According to the passage on Bush as a speaker, what do those who grossly underestimate him as an orator presume to be the essential ingredients of political persuasion?

→ **Document section**:

"""

Bush’s gift ... is a function of his lack of polish: the clipped nature of his phraseology, the touch of twang, the hard consonants, the nasal vowels, the dropped conjunctions and slurred or swallowed suffixes. ... He is grossly underestimated as an orator by those who presume that good grammar, rigorous logic, and a solid command of the facts are the essential ingredients of political persuasion, and that the absence of these skills indicates a lack of intelligence. Although Bush is no intellectual, and proud of it, he is quick and clever, and, for all his notorious malapropisms, abuses of syntax, and manglings or reinventions of vocabulary, his intelligence is--if not especially literate--acutely verbal. His words, in transcription, might seem mindless, incoherent, or unintentionally hilarious ... but it is pretty plain what he means.

"""

→ **Collected data**:
"""

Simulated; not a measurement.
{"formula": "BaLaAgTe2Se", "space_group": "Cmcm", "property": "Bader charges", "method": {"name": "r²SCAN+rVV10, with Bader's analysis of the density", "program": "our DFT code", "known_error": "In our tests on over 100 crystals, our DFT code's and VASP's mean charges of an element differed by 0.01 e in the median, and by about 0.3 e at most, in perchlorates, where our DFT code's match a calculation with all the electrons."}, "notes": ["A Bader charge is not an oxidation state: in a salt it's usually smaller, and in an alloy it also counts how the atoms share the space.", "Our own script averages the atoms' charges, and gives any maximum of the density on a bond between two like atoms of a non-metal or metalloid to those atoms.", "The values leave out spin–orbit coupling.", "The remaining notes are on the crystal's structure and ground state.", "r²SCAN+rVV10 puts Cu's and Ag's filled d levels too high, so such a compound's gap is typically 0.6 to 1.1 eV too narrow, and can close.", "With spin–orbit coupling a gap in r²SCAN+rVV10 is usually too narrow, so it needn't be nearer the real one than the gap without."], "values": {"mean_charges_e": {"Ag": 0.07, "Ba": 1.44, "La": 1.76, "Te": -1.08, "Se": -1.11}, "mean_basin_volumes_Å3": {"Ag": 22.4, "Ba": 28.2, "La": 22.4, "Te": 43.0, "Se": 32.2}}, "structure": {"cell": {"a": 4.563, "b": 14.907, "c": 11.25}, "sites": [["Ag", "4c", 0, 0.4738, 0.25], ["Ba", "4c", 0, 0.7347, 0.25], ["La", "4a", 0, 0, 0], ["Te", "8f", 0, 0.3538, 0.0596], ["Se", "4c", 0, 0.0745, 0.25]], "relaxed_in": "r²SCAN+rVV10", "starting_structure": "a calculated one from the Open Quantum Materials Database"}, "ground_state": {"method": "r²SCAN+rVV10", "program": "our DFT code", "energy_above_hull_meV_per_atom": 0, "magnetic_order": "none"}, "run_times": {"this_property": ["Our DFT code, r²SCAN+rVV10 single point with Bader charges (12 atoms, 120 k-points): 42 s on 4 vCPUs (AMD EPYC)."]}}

"""

→ **Reply to the task**:
Good grammar, rigorous logic, and a solid command of the facts.